On 7/1/11 1:52 PM, ext Hill, Brad wrote:
The new WebAppSec WG charter draft does include a deliverable for
secure mashups built with cross-domain framing, with the specific
intent to put forward a proposal for anti-clickjacking in this space.
However, I have concerns with nearly every aspect of this draft.
First, I am concerned about mixed goals in the problem statement. It's
definitely not in the proposed charter scope for the WebAppSec WG to
address issues like bandwidth "theft" and license enforcement. Even
for the WebApps WG, it is arguable that some of these goals go against
core Web Architecture principles. (http://www.w3.org/TR/webarch/)
Secondly, several of the goals, even if couched in terms of security,
aren't in the interest of the user. If I go to a page, I want to see
images, fonts and videos on it. Policies that prevent that from
working are actually adversarial to the user.
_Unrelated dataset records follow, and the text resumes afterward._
{"compound": "cubic Rh3V", "space_group": "Pm-3m", "system": "Mo substitutional on vanadium (Mo_V), substitution level 1/8", "method": "r2SCAN+SOC", "electronic DOS in a window of about ±0.4 eV centered on the Fermi energy [states/eV per atom]": 0.687}
{"compound": "cubic GaZnCoRh", "space_group": "F-43m", "method": "AM05", "electronic DOS in a window of about ±0.4 eV centered on the Fermi energy [states/eV per atom]": 0.638}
{"formula": "TiW(010) surface", "sg": "Pmmn, orthorhombic", "case": "terminated by TiW over TiW", "xc": "DFT-r2SCAN", "surface energy σ [J/m²]": 2.6}
{"formula": "KBaAsO4(001) surface", "sg": "Pnma, orthorhombic", "case": "terminated by Ba over 2 O", "xc": "DFT-r2SCAN", "half the trace of the surface stress tensor (tensile positive) [N/m]": 0.2}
Simulation summary

Crystal, Symmetry, Functional, Result
Y3NiAl5, P-62m, SCAN, ΔHf -0.63 eV/atom
Hf2MnN, Cmcm, optB86b-vdW, magnetic moment 0.85 μB/atom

From a basic security
principles perspective, the client-side UA is not the place for such
restrictions to be enforced, as they can be easily disabled.
Further, conflating mechanisms to protect the user (anti-clickjacking)
with mechanisms adversarial to the user (font licensing) encourages the
user to disable even the protections that they should want.
Finally, don't think the proposed mechanism here for user-protection is
adequate for many/most use cases at risk of clickjacking that web
application owners would like to deploy. A binary frame/no-frame
policy based on a whitelist of origins is both very limiting and not
terribly secure. Consider a "like", "+1" or "pay" button. These may
be framed on tens of thousands of origins, making a whitelist
unmanageable. Or they may be framed-by-permission on an origin with
tens of thousands of resources/pages/applications (forum, auction site,
etc.) where an XSS or similar in any one of which would expose the
framed content to clickjacking again.
I think it's preferable to work towards a mechanism where resources can
declare they can be framed, but only subject to some policy or set of
capabilities which guarantee clickjacking protection, visibility, etc.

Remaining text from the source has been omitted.